= Required action =
According to the article on Sound Event Detection, what is the process of capturing an analog sound and turning it into ones and zeros called?

This article is an introduction to Sound Event Detection (SED). The article is aimed at anyone who wants to learn more about how to capture, use AI and machine learning to create insights in real time, based on incoming audio data in your own applications.
There is a broad variety of use cases both for the industry, for public spaces, in nature and created recreational areas as well as a range of indoor uses for healthcare, security, maintenance, home automation, consumer electronics etc – sounds are everywhere.
SED applications may include the sound of glassbreak, baby cry, toilet flush, gunshot detection and many other sounds that can be used for different types of security and safety solutions, in the home or in public areas. Predictive maintenance is a large application area where SED can be used to detect anomalies in machines or manufacturing processes.
While vision and how we recognize and analyse visual data, works by integrating visual stimuli into a whole picture or an entity; sounds could be regarded almost as the opposite, like a cluster of derivatives, comprised of all audible frequencies present at a given time segment somewhere, sitting there superimposed on top of each other.
We’ve probably always been interested in sounds ever since ears were developed, being able to recognize sounds and what they mean has probably saved our lives countless times over the years. Today there is also a plethora of ways to getting help by allowing computers to recognize sounds for us, and we’ll look into some of these methods and possibilities in more detail.
Before you can analyze sounds using machine learning or any other tool, you’ll have to catch them first. The process of capturing an analog sound, turning it into ones and zeros is called digitization, which is usually done by using an audio interface either separate or built-in to the motherboard or even on a single-chip computer.
Every time you sample sound, your recording sums up all the present differences in air pressure incoming in the form of waves at that precise moment. The more often you sample, the better the fidelity of the recording. As many of us can remember from physics class, you need to sample at twice the rate of the highest frequency you’re interested in studying later on in the computer. For example, the human ear can hear frequencies up to around 20kHz, so you’ll need to sample at a rate of at least 40kHz to be able to capture all the frequencies that we can hear. This theory, the Nyquist theorem, was brought about almost a hundred years ago by a fellow called Harry Nyquist, a Swedish-American pioneer in sound research born in 1889, who worked at Bell Labs and AT&T. Standard commercial sample rates are 48kHz and 44.1kHz e.g. for standard audio CDs.

= Provided data =
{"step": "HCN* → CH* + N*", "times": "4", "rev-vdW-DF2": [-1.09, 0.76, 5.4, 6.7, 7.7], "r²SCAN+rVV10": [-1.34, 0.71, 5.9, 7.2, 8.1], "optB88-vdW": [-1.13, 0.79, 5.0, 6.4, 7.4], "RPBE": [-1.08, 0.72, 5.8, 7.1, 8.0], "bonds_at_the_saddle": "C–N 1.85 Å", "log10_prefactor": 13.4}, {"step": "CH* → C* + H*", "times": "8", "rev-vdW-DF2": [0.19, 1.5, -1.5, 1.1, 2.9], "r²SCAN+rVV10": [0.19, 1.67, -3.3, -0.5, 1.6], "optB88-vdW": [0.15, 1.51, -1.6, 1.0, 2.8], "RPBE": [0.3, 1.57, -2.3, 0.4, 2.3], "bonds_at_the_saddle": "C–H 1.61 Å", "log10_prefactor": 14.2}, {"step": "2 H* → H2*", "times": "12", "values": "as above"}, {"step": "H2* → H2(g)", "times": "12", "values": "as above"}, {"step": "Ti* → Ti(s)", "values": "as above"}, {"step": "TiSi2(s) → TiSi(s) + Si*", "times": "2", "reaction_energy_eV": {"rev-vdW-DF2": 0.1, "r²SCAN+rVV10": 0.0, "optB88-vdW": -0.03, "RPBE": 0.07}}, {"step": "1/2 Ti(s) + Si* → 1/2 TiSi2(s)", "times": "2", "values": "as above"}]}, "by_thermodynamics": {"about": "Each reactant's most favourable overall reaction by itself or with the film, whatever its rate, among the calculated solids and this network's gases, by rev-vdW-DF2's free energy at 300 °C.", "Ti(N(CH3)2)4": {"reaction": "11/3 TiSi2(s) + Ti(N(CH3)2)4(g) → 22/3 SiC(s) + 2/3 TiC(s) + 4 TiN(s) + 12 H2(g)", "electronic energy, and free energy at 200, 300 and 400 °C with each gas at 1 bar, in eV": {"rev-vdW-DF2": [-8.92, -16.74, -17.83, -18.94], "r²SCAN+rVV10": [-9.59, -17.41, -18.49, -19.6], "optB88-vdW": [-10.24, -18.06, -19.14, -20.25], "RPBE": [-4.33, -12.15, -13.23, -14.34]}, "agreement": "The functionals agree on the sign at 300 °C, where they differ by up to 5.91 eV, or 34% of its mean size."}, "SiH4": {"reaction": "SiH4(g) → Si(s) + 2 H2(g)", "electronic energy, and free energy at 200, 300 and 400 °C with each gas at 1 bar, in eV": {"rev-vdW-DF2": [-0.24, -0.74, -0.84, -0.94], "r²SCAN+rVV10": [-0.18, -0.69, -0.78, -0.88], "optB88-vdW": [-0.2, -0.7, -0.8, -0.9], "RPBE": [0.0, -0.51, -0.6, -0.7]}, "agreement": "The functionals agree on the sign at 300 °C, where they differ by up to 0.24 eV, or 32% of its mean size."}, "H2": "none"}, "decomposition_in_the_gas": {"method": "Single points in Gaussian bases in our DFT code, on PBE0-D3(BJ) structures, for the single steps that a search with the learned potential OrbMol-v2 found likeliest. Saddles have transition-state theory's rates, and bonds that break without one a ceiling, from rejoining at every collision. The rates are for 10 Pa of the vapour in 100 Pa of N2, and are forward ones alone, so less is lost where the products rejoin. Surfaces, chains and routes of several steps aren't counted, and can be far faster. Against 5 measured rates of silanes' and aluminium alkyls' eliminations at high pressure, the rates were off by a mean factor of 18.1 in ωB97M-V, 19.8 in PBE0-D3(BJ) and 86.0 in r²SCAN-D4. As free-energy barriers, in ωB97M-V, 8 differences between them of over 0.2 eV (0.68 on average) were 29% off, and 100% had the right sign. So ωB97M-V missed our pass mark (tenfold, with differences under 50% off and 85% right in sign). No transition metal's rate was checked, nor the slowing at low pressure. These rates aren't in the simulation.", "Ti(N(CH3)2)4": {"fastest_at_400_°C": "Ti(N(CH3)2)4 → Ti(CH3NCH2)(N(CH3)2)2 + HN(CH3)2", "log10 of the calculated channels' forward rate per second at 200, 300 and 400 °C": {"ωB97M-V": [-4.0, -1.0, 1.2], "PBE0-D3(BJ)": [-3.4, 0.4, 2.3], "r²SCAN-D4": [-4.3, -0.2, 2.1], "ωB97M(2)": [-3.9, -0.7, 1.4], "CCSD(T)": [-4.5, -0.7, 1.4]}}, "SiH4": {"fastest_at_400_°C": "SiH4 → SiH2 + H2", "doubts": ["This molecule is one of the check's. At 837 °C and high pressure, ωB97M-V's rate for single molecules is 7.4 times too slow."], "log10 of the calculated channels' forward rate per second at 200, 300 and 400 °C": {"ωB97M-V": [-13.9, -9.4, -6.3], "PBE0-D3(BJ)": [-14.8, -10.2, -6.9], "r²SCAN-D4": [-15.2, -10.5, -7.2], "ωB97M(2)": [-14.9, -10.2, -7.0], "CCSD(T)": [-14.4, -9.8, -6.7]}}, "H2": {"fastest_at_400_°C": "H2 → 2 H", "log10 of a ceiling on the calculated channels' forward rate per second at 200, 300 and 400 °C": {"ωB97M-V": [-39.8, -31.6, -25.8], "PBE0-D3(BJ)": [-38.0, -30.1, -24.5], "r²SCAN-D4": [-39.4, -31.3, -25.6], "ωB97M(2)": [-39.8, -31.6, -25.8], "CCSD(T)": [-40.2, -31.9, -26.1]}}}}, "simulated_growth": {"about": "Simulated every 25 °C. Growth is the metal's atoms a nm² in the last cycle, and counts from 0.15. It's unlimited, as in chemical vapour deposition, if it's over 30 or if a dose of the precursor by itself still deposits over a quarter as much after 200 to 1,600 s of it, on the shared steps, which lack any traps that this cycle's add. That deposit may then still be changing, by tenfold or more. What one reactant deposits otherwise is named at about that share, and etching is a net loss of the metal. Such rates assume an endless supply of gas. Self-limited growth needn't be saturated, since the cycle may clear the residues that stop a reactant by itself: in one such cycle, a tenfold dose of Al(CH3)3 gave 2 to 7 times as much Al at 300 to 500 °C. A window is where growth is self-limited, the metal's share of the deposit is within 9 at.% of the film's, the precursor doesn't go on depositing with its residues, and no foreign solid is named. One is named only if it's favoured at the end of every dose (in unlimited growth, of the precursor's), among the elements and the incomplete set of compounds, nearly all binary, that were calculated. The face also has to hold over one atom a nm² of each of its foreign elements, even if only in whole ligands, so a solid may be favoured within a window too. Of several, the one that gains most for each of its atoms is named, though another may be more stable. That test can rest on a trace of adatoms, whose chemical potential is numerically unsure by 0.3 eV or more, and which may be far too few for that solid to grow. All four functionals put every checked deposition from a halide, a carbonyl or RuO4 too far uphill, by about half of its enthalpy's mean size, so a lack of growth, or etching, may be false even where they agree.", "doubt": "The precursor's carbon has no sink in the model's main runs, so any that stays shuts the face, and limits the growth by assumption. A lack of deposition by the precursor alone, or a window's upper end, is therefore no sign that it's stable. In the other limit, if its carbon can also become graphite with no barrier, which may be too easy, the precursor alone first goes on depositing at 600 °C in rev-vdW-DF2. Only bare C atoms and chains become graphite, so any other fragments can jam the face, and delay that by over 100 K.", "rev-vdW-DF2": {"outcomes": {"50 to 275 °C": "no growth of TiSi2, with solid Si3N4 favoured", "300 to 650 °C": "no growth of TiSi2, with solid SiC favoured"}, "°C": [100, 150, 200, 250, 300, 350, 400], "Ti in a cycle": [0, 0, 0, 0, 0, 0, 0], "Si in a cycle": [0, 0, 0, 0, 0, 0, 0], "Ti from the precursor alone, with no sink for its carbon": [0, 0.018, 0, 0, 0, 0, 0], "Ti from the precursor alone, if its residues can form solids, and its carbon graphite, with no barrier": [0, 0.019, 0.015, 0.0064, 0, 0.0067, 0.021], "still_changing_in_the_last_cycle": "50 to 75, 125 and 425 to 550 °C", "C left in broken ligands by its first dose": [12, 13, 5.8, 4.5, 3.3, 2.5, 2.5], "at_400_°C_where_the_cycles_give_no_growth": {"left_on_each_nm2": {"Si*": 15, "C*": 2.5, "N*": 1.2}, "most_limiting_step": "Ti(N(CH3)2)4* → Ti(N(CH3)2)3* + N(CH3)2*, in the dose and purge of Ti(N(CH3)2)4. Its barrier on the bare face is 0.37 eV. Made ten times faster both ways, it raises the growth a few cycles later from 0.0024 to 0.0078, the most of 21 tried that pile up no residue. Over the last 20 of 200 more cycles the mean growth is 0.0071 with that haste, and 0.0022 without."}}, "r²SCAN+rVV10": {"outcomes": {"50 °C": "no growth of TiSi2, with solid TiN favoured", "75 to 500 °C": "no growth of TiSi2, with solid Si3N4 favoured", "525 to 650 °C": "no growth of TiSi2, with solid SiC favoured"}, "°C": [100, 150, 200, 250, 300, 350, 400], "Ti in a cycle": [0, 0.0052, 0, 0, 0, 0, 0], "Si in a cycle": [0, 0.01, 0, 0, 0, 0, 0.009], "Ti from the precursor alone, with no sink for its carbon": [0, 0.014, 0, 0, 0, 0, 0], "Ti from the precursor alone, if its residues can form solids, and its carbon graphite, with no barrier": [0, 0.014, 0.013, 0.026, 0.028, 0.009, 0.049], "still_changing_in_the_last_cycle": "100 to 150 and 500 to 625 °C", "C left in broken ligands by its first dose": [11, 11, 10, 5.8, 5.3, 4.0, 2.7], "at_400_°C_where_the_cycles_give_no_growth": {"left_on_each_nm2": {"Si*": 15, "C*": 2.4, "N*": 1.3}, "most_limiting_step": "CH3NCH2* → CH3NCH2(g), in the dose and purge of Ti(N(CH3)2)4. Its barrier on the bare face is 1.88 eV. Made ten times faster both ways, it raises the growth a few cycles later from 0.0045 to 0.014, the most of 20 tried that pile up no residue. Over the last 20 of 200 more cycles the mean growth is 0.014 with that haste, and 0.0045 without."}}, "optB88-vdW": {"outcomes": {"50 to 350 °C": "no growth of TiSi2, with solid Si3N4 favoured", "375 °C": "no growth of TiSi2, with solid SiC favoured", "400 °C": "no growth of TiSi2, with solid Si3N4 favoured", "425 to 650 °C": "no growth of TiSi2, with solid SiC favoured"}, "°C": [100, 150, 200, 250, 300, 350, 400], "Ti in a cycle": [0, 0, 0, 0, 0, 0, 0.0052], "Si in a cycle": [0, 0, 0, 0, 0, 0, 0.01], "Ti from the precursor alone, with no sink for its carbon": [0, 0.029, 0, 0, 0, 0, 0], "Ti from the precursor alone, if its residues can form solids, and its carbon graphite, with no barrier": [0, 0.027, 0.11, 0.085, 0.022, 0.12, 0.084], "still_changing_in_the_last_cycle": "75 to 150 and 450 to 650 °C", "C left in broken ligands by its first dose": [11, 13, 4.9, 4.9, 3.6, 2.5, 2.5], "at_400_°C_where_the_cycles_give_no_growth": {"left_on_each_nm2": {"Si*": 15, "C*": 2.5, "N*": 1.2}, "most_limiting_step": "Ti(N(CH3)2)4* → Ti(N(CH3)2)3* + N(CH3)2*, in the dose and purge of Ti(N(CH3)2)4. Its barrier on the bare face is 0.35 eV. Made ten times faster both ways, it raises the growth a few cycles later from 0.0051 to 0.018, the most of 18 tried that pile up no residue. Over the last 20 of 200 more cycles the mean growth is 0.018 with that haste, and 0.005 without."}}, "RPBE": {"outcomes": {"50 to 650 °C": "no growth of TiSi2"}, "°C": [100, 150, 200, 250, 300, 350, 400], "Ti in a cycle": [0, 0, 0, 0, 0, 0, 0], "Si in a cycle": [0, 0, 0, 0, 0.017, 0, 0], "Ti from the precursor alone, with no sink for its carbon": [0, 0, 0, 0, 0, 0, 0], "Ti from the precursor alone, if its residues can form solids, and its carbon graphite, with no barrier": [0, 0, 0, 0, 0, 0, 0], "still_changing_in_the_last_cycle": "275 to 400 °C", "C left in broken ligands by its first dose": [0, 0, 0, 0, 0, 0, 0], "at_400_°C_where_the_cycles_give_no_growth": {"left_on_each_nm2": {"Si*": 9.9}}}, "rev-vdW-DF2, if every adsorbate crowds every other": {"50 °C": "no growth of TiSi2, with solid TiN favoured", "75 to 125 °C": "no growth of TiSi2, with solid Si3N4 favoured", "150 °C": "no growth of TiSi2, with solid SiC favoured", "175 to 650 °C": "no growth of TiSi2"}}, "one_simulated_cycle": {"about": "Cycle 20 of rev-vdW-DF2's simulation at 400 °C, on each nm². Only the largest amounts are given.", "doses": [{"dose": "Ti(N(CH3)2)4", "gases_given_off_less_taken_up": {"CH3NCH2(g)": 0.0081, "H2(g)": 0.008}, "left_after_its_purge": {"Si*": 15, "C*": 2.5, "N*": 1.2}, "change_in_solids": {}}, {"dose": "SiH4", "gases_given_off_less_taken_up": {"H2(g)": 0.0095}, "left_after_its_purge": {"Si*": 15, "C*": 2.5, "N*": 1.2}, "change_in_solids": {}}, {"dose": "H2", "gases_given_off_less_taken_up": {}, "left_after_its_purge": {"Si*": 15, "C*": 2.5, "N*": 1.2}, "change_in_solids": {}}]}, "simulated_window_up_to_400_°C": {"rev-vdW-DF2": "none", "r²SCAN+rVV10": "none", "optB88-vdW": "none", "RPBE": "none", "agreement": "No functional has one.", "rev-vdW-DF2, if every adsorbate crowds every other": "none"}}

==

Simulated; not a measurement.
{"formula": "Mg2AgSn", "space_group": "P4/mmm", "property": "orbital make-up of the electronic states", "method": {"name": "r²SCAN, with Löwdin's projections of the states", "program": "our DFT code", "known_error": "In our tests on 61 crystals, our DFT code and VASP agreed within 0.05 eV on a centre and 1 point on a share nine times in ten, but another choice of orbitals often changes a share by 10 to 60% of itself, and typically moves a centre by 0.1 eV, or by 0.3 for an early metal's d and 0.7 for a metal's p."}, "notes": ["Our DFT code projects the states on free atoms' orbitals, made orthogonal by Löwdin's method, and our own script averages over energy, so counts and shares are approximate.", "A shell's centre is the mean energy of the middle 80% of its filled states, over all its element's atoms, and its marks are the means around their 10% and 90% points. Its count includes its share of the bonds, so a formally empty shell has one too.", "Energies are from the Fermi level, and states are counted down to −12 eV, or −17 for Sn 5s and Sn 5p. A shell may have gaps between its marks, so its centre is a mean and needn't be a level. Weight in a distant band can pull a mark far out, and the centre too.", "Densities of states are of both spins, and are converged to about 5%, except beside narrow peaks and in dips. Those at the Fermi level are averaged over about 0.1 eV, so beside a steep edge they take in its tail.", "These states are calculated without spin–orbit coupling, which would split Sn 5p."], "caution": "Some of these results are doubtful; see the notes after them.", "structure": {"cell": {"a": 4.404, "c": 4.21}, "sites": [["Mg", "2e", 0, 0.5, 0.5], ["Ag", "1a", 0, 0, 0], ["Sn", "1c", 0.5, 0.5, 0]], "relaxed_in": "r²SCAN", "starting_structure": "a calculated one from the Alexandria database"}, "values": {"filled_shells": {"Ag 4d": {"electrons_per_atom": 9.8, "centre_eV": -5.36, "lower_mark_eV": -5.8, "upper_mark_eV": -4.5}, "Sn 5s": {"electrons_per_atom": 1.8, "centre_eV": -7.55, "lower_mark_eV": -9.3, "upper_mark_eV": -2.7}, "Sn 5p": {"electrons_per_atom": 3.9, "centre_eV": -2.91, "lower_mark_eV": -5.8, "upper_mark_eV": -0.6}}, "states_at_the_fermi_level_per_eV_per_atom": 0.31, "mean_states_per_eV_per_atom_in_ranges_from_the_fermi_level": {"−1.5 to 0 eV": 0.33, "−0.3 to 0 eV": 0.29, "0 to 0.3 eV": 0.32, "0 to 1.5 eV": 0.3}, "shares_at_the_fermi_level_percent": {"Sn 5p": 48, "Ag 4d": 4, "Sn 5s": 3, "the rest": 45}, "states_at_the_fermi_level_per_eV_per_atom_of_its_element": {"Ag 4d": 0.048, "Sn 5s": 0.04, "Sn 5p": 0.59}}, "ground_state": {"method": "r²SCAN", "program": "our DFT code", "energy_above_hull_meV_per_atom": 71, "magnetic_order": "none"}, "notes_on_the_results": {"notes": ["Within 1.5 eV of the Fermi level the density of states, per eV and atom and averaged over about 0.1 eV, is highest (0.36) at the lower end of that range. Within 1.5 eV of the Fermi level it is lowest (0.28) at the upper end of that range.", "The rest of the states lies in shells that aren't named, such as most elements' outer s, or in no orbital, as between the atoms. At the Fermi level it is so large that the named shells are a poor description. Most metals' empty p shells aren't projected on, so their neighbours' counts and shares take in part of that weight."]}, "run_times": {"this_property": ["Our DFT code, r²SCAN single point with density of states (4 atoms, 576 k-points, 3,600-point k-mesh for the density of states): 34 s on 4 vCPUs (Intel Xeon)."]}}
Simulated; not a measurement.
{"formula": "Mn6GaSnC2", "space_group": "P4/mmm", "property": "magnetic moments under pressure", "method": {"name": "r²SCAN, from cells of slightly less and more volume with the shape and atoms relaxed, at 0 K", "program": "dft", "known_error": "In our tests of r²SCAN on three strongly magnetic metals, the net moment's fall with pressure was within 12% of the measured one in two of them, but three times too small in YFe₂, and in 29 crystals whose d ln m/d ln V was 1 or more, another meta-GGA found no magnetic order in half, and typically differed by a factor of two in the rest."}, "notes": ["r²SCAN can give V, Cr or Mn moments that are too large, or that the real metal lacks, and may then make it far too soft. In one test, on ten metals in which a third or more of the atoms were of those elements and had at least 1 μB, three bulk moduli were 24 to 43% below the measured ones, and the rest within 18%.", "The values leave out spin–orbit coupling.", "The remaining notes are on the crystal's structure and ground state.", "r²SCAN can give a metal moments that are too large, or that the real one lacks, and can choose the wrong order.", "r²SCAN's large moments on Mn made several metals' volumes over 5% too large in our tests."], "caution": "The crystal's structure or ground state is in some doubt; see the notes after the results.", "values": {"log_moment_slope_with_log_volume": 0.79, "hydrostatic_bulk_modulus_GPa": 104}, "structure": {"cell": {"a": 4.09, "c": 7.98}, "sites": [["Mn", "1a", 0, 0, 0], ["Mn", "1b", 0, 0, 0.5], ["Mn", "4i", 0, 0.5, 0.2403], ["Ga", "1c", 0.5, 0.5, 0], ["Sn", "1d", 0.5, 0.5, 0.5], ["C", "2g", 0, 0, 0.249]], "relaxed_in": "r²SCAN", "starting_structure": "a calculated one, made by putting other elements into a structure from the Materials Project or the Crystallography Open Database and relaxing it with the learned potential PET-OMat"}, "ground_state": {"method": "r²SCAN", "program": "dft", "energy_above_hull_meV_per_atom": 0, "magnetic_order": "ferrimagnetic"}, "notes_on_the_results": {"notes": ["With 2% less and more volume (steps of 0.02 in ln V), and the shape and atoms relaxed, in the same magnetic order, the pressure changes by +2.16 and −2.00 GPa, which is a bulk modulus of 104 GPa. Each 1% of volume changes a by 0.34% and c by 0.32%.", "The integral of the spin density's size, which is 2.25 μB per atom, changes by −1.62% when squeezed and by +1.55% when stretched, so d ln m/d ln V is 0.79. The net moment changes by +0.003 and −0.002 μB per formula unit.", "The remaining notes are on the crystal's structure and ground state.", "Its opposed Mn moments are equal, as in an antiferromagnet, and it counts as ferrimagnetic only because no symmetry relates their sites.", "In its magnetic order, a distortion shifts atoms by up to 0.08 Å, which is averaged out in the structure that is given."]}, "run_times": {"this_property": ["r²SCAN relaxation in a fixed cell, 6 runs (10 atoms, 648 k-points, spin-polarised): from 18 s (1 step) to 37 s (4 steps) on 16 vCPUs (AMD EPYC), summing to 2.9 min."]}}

= Completed task =
It is called digitization.